That is why Fred (the frog beanie-baby) played such an important role in the development of IEC 61850. When we realized that collisions are slowing down the development, we at least agreed to change to a token-passing communications method. And Fred was the token. So only the person that held the token could speak. Everybody else had to shut up. Without Fred probably we will still be arguing some issue in a meeting room somewhere around the world.

Fred

The good thing about heated discussions is that they create an atmosphere for great ideas. For example in a small room at O’Hare airport discussions gave birth to the UCA GOMSFE “bricks” - the building blocks of the device object models that can help us model even the most complex IED. And the concept of the high-speed peer-to-peer communications represented by another acronym - the GOOSE (Generic Object Oriented Substation Event).
One of the great accomplishments of the development process was that all involved companies were not just talking about the development of a standard for substation communications, but were actually building devices to see if it works. We can say that probably this is the best example of a successful multi-vendor project that the electric utility industry knows. And to make sure that it really works, a couple of times a year we had the interoperability demonstrations, with the main goal of each participant to win the great prize - Lucy - Goosy (another beanie-baby) given to a vendor that has demonstrate exchange of GOOSE messages with another vendor’s IED - verified by the present utility engineers, and to utilities implementing GOOSE messaging in their substations.

Lucy

The situation was not very different on the other side of the Atlantic.

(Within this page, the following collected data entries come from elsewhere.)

Calculated properties

Q: What does r2SCAN meta-GGA give for hexagonal BaAg2Al3 (P6/mmm, no. 191)?
A: The ρ is 5.591 g/cc, the nearest-neighbor distance averaged over all atoms is 2.875 Å, the unit cell dimension a is 5.784 Å, the unit cell dimension c is 4.450 Å and the mean bond length between the Al site and its 8 nearest neighbours is 2.837 Å.

Task: estimate the Tersoff (force field) result for rhombohedral Ge7Si3 (R3m, no. 160) (+0.8% biaxial strain parallel to (11-20)).
Answer: atomic volume 22.1 Å3/atom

DFT results

Crystal  Space group  Method  Shear modulus [GPa]  Young's modulus [GPa]
ReAlGe  I4mm  r²SCAN+rVV10  168  398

DFT results

With DFT-r2SCAN, we obtain for Hg4Sn3PbS4 (P3m1) (remark: doubtful: it relaxed to a cell whose proportions differ from the given one's by over 8%) a cell volume per atom of 27.8 Å3/atom.
With r²SCAN+D3(BJ), we obtain for InYRbCsO4 (No. 10) a cell volume per atom of 16.8 Å3/atom.
Calculations on BiLaSr2O6 (No. 148) with AM05 yield a cell volume per atom of 16.5 Å3/atom.
Calculations on AuGeAs2 (C2/m) (+1% biaxial strain in the (100) plane) with MACE-MPA-0 (machine-learned potential) yield a cell volume per atom of 21.4 Å3/atom.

According to r2SCAN on r2SCAN+rVV10 geometries, a surface Si atom (bonded to 3 O, and to C of the adsorbate; 1.4 Å below the adsorbate-free surface's top heavy atom) beside reacted CF2 (turned into CHF2O (with OH from the slab, on Si)) on SiO<sub>2</sub>(101) (α-cristobalite, single SiOH: 4.9 nm⁻²) (at a coverage of 0.61/nm²) (remark: other products may be lower) has a Bader atomic charge q(Si) in the electronic ground state of 3.13 e and a net Bader charge of the core-ionized silicon atom, core-hole charge included of 3.03 e. According to HSE06, C on Si's site next to interstitial H in beta-Si3N4 (P63/m) (net spin 1 μB at charge -2 and 0 μB at charge -3, in a metastable form at charge -2) (remark: one charge is never the lowest (negative U); the carrier changes its orbital on the way; such barriers missed their lab check, and real ones can be far lower) has a classical barrier for electron capture at charge state -2 (configuration-coordinate diagram) of 0.06 eV, an E<sub>b</sub> (Marcus), electron capture, q = -2 of 0.01 eV and a hole capture barrier from Marcus theory (initial charge state -3) of 0.26 eV. At the PBE0-D3(BJ) level, the gas-phase reaction LuBr3 → LuBr2 + Br (remark: not checked against measurements) shows a bond dissociation energy at 298 K (as an enthalpy) of 435.5 kJ mol⁻¹ and a ΔS<sub>rxn</sub> at 298 K and 1 bar of 138 J/(mol K). According to DD-r2SCAN, Si<sub>Ga</sub>-v<sub>O</sub> in GaInO<sub>4</sub>Zn (P2/m, #10) (cations ordered, energetically most favourable configuration at each charge) (remark: the pair may not be bound; its two charges lie on unlike sites or axes; not checked against measurements) has a (3+/1+) level relative to the valence band maximum of 2.77 eV, a shift per unit pressure of the (+3/+1) defect level measured from the valence band edge, E<sub>T</sub> − E<sub>V</sub> of -48 meV/GPa and a pressure dependence of the (+3/+1) level depth below E<sub>C</sub>, d(E<sub>C</sub> − E<sub>T</sub>)/dP of 71 meV/GPa. At the PBE0-D3(BJ)/SMD//B3LYP-D4 level, the aqueous cleavage of the Si-Si bond of Si(OH)F2-SiH3 (a cluster model of silicon) by HF (3 further explicit waters, etchant at 1 mol/L, associative path) (remark: this method missed its lab check; the change with temperature is unreliable) shows a log10 of the pseudo-first-order Eyring rate constant per bond in s⁻¹ at 80 °C and 1 mol/L etchant of -3.0. At the HSE06 level, an O vacancy with added NH near the interface of amorphous Al2O3 on amorphous InGa3Zn2O8 (0.3 Å into the amorphous InGa3Zn2O8 from interface 1) (remark: one site in one model; the passivant doesn't stay bonded at the defect; this method missed its lab check) shows a (+1/0) charge transition level above the VBM of amorphous InGa<sub>3</sub>Zn<sub>2</sub>O<sub>8</sub> of 1.06 eV. At the r²SCAN level, interstitial hydrogen in amorphous indium gallium zinc oxide (In:Ga:Zn = 2:3:1) (remark: a learned potential made the glass; not checked against measurements) shows a site-to-site standard deviation of the minimum single-hop proton migration barrier to another O, q = +1 of 0.26 eV. According to r²SCAN, an In atom (bonded to 6 O; 3.83 Å from the defect) at an O vacancy holding one H (charge -1; as H on metal; the missing O was bonded to 1 Ga and 2 Zn; nearest metals Zn at 1.6 Å, Zn at 1.9 Å, Ga at 2.0 Å, Zn at 2.9 Å and Ga at 3.3 Å) in amorphous In-Ga-Zn oxide (In:Ga:Zn = 1:1:2) (remark: such values missed their lab check, which had only other elements; a learned potential made the glass; it may ionize in a larger cell; metals trap two of the electrons, and in HSE06 such forms are almost never as stable as charge +1) has a C_Q (e²qQ/h) of ¹¹⁵In of -162 MHz and a η<sub>Q</sub> of 0.81. At the r²SCAN level, the Σ13 (510)[001] symmetric tilt grain boundary in diamond-cubic Si (remark: not checked against measurements; a lower structure may exist) shows a work of separation (W<sub>sep</sub>) of 2.78 J/m^2. According to scalar-relativistic r2SCAN, an isolated neutral H–Na atom pair (putative electronic ground state) has a HOMO eigenvalue at an interatomic distance of 0.05 Å of -4.73 eV, a HOMO eigenvalue at an interatomic distance of 0.07 Å of -4.69 eV, a HOMO eigenvalue at an interatomic distance of 0.1 Å of -4.66 eV, a HOMO eigenvalue at an interatomic distance of 0.125 Å of -4.65 eV, a HOMO eigenvalue at an interatomic distance of 0.15 Å of -4.64 eV and a HOMO eigenvalue at an interatomic distance of 0.2 Å of -4.63 eV. According to B3LYP-D4/C-PCM with no outer waters, aqueous [Hf(C2H3O2)(OH)3(H2O)2] (distorted octahedral, singlet, ligand bound by 1 carboxyl O; ligand, in any protonation state: acetate) has a Hf–O(carboxyl) bond length of 2.156 angstrom, a shortest Hf–OH bond length of 2.003 angstrom, a longest Hf–O(hydroxo) distance of 2.012 angstrom, a shortest Hf–O(water) distance of 2.292 angstrom and a longest Hf–water bond distance of 2.351 angstrom. According to r²SCAN, Al substituting for Ni at the Σ5 (310)[001] symmetric tilt grain boundary in fluorite NiSi2 (most stable site, one solute atom per 0.92 nm²) has a distance between the aluminum solute and its closest nickel neighbor of 2.33 angstrom, a distance between the aluminum solute and its closest silicon neighbor of 2.42 angstrom, a Bader charge on the Al solute atom of 2.08 e and a Voronoi atomic volume of segregated Al of 15.2 Å³. According to r2SCAN on r2SCAN+rVV10 geometries, a Cl atom (in C3H7Cl2Si; bonded to Si, and to Ru of the surface; one of 2 alike) of reacted Si(nPr)Cl3 (split into C3H7Cl2Si (on Ru) and Cl (on Ru)) on clean Ru(0001) surface (at a coverage of 0.99/nm²) (remark: other products may be lower) has a Bader atomic charge q(Cl) in the electronic ground state of -0.68 e, a net Bader charge of the core-ionized chlorine atom, core-hole charge included of -0.09 e and a core-hole-induced increase in the adsorbate's Bader electron count (overestimates CT) of 0.64. At the PBEsol level, the [1-12] step on the (110) surface of Cu (Fm-3m, #225) (non-reconstructed (5 3 -1) vicinal slab, 1 ML step height, 4.1 Å terrace width) (remark: rough, as it depends on the slab's thickness; such dipoles came out smaller than the few measured ones) shows a step-induced dipole moment μ per edge repeat (μ > 0 lowers the work function) of 0.014 D. At the r2SCAN+rVV10 level, HfO<sub>2</sub> in the tetragonal P42/nmc structure with Er replacing 6.25% of the cations, charge-balanced by vacancies on 1.56% of the O sites (coherent with the (111) plane of the polar phase at -2% biaxial strain, in its own most stable orientation, one SQS supercell (Hf<sub>30</sub>Er<sub>2</sub>O<sub>63</sub>)) (remark: the tetragonal cell is distorted, and is tetragonal only on average) shows a mean atomic charge of Er from Bader analysis of 2.23 e, a mean atomic charge of Hf from Bader analysis of 2.73 e and a mean atomic charge of O from Bader analysis of -1.37 e. According to r2SCAN+rVV10, the band of the N-C stretch of CH2 bonded to C and N (mixed with the N-C stretch of CH3 bonded to N; skeletal bend at Hf bonded to Ge and three N; one mode per cell) at the reacting site after the step Ge-H* + Hf(NEtMe)4 → Ge-Hf(NEtMe)3* + HNEtMe on H–Ge(100)(2×1) with one Ge–H bond per dimer atom (cell area 1.3 nm²) (remark: the product may have lower forms) has a harmonic vibrational wavenumber ν̃ of 1176 cm-1. At the PBE0-D3(BJ)//ωB97X-D3(BJ) level, the gas-phase abstraction Ir(MeCp)(chd) + CH3 → Ir(cyclo[C(CH2)CHCHCHCH])(chd) + CH4 (chd: 1,3-cyclohexadiene) (remark: the same calculation in ωB97M-V missed its lab check on activation energies) shows a doublet TS enthalpy relative to isolated reactants (T = 298 K) of 29.4 kJ mol⁻¹. According to BEEF-vdW on rescaled rev-vdW-DF2 geometries, the Si-terminated tetragonal MoSi<sub>2</sub>(112) surface with one Si atom at 2.5 Å depth replaced by O (remark: the same calculation in rev-vdW-DF2 missed its lab check on pure metals; metastable, as a structure with a displaced host atom lies over 1 eV lower) has an E<sub>sub</sub> (O from H<sub>2</sub>O(g) − H<sub>2</sub>(g), Si to Si(s)) of 3.26 eV and a segregation energy relative to the equivalent site 4.4 Å below the surface (negative if this site is favored) of -0.40 eV. At the r²SCAN level, antipolar orthorhombic (Pbca) ZrO2 with La on 3.12% of the cation sites, Ga on 3.12% of the cation sites and compensating vacancies on 1.56% of the O sites (stress-free, one quasi-random Zr30LaGaO63 cell) (remark: not checked against measurements) shows a shortest axis of the pseudocubic unit cell of 5.049 angstrom, a middle pseudocubic lattice parameter of 5.110 angstrom and a longest pseudocubic lattice parameter of 5.268 angstrom. According to r2SCAN+rVV10//rev-vdW-DF2, SiH2N(CH3)2 adsorbed on Ni-terminated δ-Ni2Si(100) (axes b < a < c) (remark: the same calculation in rev-vdW-DF2 missed its lab check) has a formation energy relative to CH<sub>4</sub>(g), NH<sub>3</sub>(g), SiH<sub>4</sub>(g) and H<sub>2</sub>(g) of -0.95 eV. According to r²SCAN, an O atom (bonded to 2 In and 1 Zn; 1.93 Å from the defect) at interstitial H (charge -1; as a hydroxyl; nearest metals In at 2.6 Å, In at 2.7 Å, In at 2.7 Å, Zn at 2.8 Å and Ga at 2.9 Å) in amorphous mixed oxide of indium, gallium and zinc in the atomic proportions 5:1:6 (remark: such values missed their lab check; a learned potential made the glass; metals trap two of the electrons, and in HSE06 such forms are almost never as stable as charge +1; includes a lasting rearrangement of the glass) has a ¹⁷O quadrupolar coupling constant C_Q of 3.71 MHz and a η<sub>Q</sub> of 0.31. According to rev-vdW-DF2, the reaction AlHI* → AlH* + I* on Al/Rh-terminated RhAl(110) has a breaking Al-I bond distance at the TS of 2.73 angstrom, a magnitude of the TS imaginary frequency with the slab atoms held fixed of 33 cm-1, a Bader charge on the adsorbate in the transition state (net) of 0.51 e and a ΔE<sub>ZPE</sub>‡ for the forward reaction of -0.01 eV. At the rev-vdW-DF2 level, the reaction MoF<sub>5</sub>(g) + 5/4 CH<sub>3</sub>OH(g) → Mo(s) + 5/4 CO(g) + 5 HF(g) (remark: this method missed its lab check, putting depositions too far uphill) shows an electronic energy of reaction of 2.59 eV, a free energy of reaction, ΔG<sub>r</sub>, at 200 °C and a partial pressure of 1 bar for each gas of -0.07 eV, a free energy of reaction, ΔG<sub>r</sub>, at 300 °C and a partial pressure of 1 bar for each gas of -0.58 eV and a free energy of reaction, ΔG<sub>r</sub>, at 400 °C and a partial pressure of 1 bar for each gas of -1.08 eV. According to scalar-relativistic Hartree-Fock, an isolated pair of neutral V and Pd atoms (lowest electronic state found, relative to the separate atoms) (remark: not checked against measurements) has an E<sub>int</sub> at R = 2 Å of 1.002 eV.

In 1995, new work item to develop an international standard for substation communication protocol was accepted by the IEC TC57 plenary meeting in Minneapolis, USA. Already at the second meeting in San Francisco, first contacts with the UCA efforts were initiated. However, at that time, the technical background of the experts involved was too different. The UCA experts with a strong background in TCP/IP based communication had little common vocabulary to share with the relay engineers and the experts for telecontrol protocols. So it was almost impossible to have real discussions.
So for the next two years, the three IEC working groups responsible for the development of IEC 61850 continued more or less independent from the UCA activities. Quite remarkable that they developed independent from the UCA activities the concept of the logical nodes, which is basically equivalent to the UCA GOMSFE “bricks”. The discussions in three working groups with a total of more than 70 experts were sometimes challenging. We realized soon, that the three working groups could not act independently. However, since you can not produce creative work with 70 experts, task forces were created. So each meeting was a mix of parallel working group meetings and task force meetings. While we started with two or three day meetings, we soon ended with having full week meetings in order to get the optimum out of a meeting.
In 1997 a conclusion was reached that due to the similarities of both activities it would be beneficial to the industry to have a single standard for substation communications and the members of the UCA working group were integrated in the IEC TC 57 working groups.
So the standard was completed with the efforts of three working groups:

Working group 10 focused on the definition of the functional architecture and general requirements
Working group 11 addressed the communications within and between Unit and Station levels that are now know as the Station Bus
Working group 12 developed the communications within and between Process and Unit levels known as Process Bus
After the publication of the standard and its wide spread application in hundreds of substations the UCA International Users Group is working on resolving the different technical issues. WG11 and WG12 have been integrated into WG10, so WG10 has now the full responsibility for IEC 61850. The solutions and new developments, such as the modeling of power quality monitoring functions addressed by WG 10 will be included in amendments and later in version 2 of the standard.
IEC 61850 was developed on the basis of some key requirements:

It should be technology independent
It should be flexible
It should be expandable
By meeting the above requirements the standard allows us to meet the changing needs of the electric power industry and take advantage of the developments in computers, communications and sensors technology.
The IEC 61850 standard consists of fourteen different documents that cover a wide range of issues and make it clear that it is much more than a communications protocol definition. It defines not only how to communicate over the substation local area network, but also what to communicate. It provides an abstract model of the substation equipment and functions that can be used as the foundation of the development of different tools.
The standard also addresses the substation integration and automation engineering process and specifies the conformance testing for intelligent electronic devices (IEDs) that support it.
It needs to be well understood that the IEC 61850 standard does not specify individual implementations, communication architectures or products. It also does not attempt to describe any details of the functionality of the different devices, such as algorithms, but focuses only on the specification of the externally visible functionality of primary or secondary equipment, functions or implementations in substation protection, control and automation systems.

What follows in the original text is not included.